This article was published:

Harry Lambert Edward Dixon Wheeler (1889-1982), solicitor, mayor and community leader, was born on 10 July 1889 at Muswellbrook, New South Wales, third of seven children of New South Wales-born parents Harry Lambert Wheeler, assistant-postmaster, and his wife Sarah, née Dixon. Bert was educated at Hamilton Superior Public School and Maitland East Boys’ High School. In 1908 he was articled to a Newcastle solicitor, Henry Vincent Harris, and was admitted as a solicitor of the Supreme Court of New South Wales on 29 August 1913.

Having served for seven years in the Citizen Military Forces, Wheeler was appointed as a captain in the Australian Imperial Force in April 1916 and posted to the 34th Battalion on the Western Front. He was adjutant of his unit in March-November 1917 immediately before being promoted to major. Wounded in action in April 1918 and twice mentioned in despatches, he returned to Australia where his AIF appointment terminated on 14 October 1919.

Following World War I Wheeler became a partner in Harris’s law practice in Newcastle. In the late 1930s he was gazetted as a notary public. He remained with the firm, variously named over the years, until he ‘progressively retired’ in the late 1970s. In his prime, when there were no barristers with chambers in Newcastle, he conducted cases in the higher courts, rather than bringing counsel from Sydney. President of the Newcastle Law Society, he was awarded life membership of the Law Society of New South Wales.

Wheeler was an alderman (1924-30) of the city of Newcastle. In 1928-29 he served as mayor—at the time of the building of the Newcastle City Hall and Civic Wintergarden. Wheeler Place in that vicinity was named after him. From 1937 he was, for many years, the Newcastle city solicitor.

* **PROBLEM**: According to the provided text on Harry Lambert Edward Dixon Wheeler, to which battalion was he posted on the Western Front?

* **SUPPLIED RECORDS**:
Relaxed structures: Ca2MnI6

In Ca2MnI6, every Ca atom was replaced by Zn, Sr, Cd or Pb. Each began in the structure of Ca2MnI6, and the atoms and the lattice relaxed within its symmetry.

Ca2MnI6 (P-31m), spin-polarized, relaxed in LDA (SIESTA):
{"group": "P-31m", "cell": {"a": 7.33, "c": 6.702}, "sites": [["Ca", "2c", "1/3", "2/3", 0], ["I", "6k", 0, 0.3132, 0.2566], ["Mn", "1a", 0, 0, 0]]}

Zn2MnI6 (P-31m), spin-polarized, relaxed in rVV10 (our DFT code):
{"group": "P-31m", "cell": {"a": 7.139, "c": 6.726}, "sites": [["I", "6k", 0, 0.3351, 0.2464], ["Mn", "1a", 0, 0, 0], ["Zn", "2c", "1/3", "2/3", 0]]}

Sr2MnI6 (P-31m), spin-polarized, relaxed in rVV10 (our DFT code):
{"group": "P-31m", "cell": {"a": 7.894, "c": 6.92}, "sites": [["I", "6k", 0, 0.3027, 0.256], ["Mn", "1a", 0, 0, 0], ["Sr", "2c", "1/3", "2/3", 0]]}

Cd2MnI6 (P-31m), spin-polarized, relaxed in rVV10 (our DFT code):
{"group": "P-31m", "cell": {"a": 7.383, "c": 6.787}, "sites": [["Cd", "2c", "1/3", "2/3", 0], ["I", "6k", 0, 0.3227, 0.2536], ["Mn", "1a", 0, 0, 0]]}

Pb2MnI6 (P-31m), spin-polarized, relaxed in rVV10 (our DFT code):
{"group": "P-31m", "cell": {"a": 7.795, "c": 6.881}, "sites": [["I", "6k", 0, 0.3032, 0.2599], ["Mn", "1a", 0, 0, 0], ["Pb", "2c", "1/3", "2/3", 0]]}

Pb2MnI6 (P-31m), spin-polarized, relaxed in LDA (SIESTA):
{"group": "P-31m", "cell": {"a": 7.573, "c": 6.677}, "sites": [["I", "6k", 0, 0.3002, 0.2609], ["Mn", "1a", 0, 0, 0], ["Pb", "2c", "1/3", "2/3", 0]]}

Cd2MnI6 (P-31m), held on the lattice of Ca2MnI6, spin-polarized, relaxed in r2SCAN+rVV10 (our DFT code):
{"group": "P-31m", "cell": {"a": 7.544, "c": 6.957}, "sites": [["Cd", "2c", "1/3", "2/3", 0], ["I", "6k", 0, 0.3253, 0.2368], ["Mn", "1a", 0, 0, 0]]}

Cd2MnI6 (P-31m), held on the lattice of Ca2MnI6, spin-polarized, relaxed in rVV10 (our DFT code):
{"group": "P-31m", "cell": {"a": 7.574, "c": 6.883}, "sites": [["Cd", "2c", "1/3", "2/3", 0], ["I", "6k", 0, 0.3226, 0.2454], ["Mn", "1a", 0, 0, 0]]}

* **OUTPUT OF THE TASK**: The 34th Battalion.